Well, I say it's a Rocky film, but Sylvester Stallone is notably absent from the screen (he's still credited as a producer and for originating the series' characters). Could it be that Rocky has actually died between movies? There's nothing to indicate an answer one way or another, beyond the simple and surprising fact of his absence throughout. I suppose the film works well enough without him, but if Creed III doesn't feel quite as resonant as the previous episodes it's probably because it's less connected to the original run of films. This doesn't mean it's a radical departure, inasmuch as the plot eventually resolves in the time-honoured fashion of someone knocking someone else out in the twelfth round of the climactic boxing match.

Is this is flaw or a genre convention? It's a valid question, I think – most genre films are predictable, after all, but almost every Rocky and Creed film resolves in exactly the same way – two guys in a boxing ring pummelling away at each other. You don't just know who's going to win, you also have a very good idea of exactly how they're going to do it. (NB Yes, I know that Rocky doesn't technically win in Rocky or Rocky VI, but the point still stands if you swap in 'does unexpectedly well'.) As ever, it's about how they manage it, and director Jordan comes up with an interestingly arty method of dodging the usual mid-bout montage sequence – he's helped by the fact that the story and performances are sufficiently engaging to involve you in what's going on regardless of whether or not it's a bit predictable.

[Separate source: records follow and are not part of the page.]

HSE12s run on PrHI2 [P63/mmc] (remark: doubtful) finished: calculated band gap = 3.0 eV
MS2 run on Sr2Cu2CdO2S2 [I4/mmm], on the lattice of Sr2Cu2ZnO2S2 finished: density of states within about 0.2 eV of the Fermi level = 0.037 states/eV per atom
DD-RSH-CAM run on ZnSe [P3m1], constrained to the ZnS lattice finished: calculated smallest direct gap = 3.815 eV [measured: unstrained ZnSe (F-43m): band gap 2.7 eV (bulk)]
DFT-PBEsol run on LuScCS [R3m] (remark: doubtful) finished: resistivity at 300 K = 42 μΩ cm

(101̄0) HoAgSn surface (P6₃mc), terminated by AgSn over 2 Ho by r2SCAN => E_surf 1.38 J m⁻²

Simulation summary

When TiCoAl5 in #123 is calculated with HSE, the bulk modulus K is 125 GPa.
We ran GGA-PBEsol on CuZn2AlTe4 in #121 and found that its bulk modulus K is 54 GPa.
We ran HSE on CGeSi4 in #156 and found that its bulk modulus K is 108 GPa.
When PtZn2Si in P63/mmc is calculated with GGA-PBEsol, the bulk modulus K is 148 GPa.
When TaSbO5 in #85 is calculated with GGA-PBEsol, the bulk modulus K is 62 GPa.
We ran GGA-PBEsol on NbPt in Amm2 and found that its bulk modulus K is 230 GPa.
When Sr3CaS4 in #123 is calculated with MACE-MPA-0+D3(BJ) (machine-learned potential), the bulk modulus K is 56 GPa.
We ran PET-OMAD-S (machine-learned potential) on RbKCd2As2 in P-3m1 and found that its bulk modulus K is 28 GPa.
When Mg2LaTaO6 in #148 is calculated with GGA-PBEsol, the bulk modulus K is 156 GPa.
When Sr3Zn2O5 in #71 is calculated with MACE-MPA-0 (machine-learned potential), the bulk modulus K is 97 GPa.
When SnGe4Si in P3m1 is calculated with PET-OMAD-S (machine-learned potential), the bulk modulus K is 61 GPa.
When MgGa2Se4 in P-42m is calculated with PBEsol+D3(BJ)-ATM, the bulk modulus K is 44 GPa.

The deeper issue with these films is that, whatever their moral premise and the character development of their protagonist, they are obliged to resolve via the protagonist beating someone repeatedly about the head and body. For example, to begin with Rocky IV looks it will be about having enough wisdom and self-knowledge to walk away from a pointless fight, before actually turning out to be about a sort of man's-gotta-do-what-a-man's-gotta-do reflexive machismo, concluding with a pointless fight (or what would be a pointless fight if it didn't mark the beginning of the end of the Cold War. Maybe).

With Creed III the underpinnings of the plot are murkier : the initiator for the story is Creed's sense of obligation towards Anderson, a need to make things right. And this seems like the right thing to do – it absolutely looks like Creed does owe him some kind of restitution. So all the trouble that ensues basically comes from the hero trying to do the right thing. Is the lesson he's supposed to learn in the course of the film that doing the right thing is a mistake? It's a tricky problem which the film attempts to get around by making Dame a compelling, complex antagonist and someone who is clearly not fully appreciative of the help he's offered – which works, but only up to a point.

The film's ace card is Jonathan Majors, anyway, who comes strikingly close to bulldozing Michael B Jordan off the screen. From the moment he comes on, you're never in doubt that this is guy who is just not right somehow – he's broken somewhere inside, and while there may occasionally be a smile on his face he is dead behind the eyes. There's something of Mike Tyson in Majors' portrayal, but the actor finds a way of turning him into a real person rather than just a cartoon villain. He's certainly the most memorable franchise villain since Dolph Lundgren, and perhaps the best-performed of them all.

The rest of the film is competent and polished enough, if perhaps a bit too programmatic in places (all of Creed's problems and heartbreaks come to a head around the two-thirds point with almost metronomic precision). The supporting performances are fine, with a few old faces from previous entries showing up (one notes that Florian Munteanu has dropped his 'Big Nasty' nickname – pity). There is perhaps one crucial bit of exposition which rattles past a bit too swiftly (the audience is required to recognise a photo of a character whom we've only seen fleetingly in one prior scene), but by this point the general arc of the storyline is not in any real doubt either way. It's a solid and enjoyable film, even if it doesn't have quite the same punch as the previous one. There may be a few more movies yet to come in this series.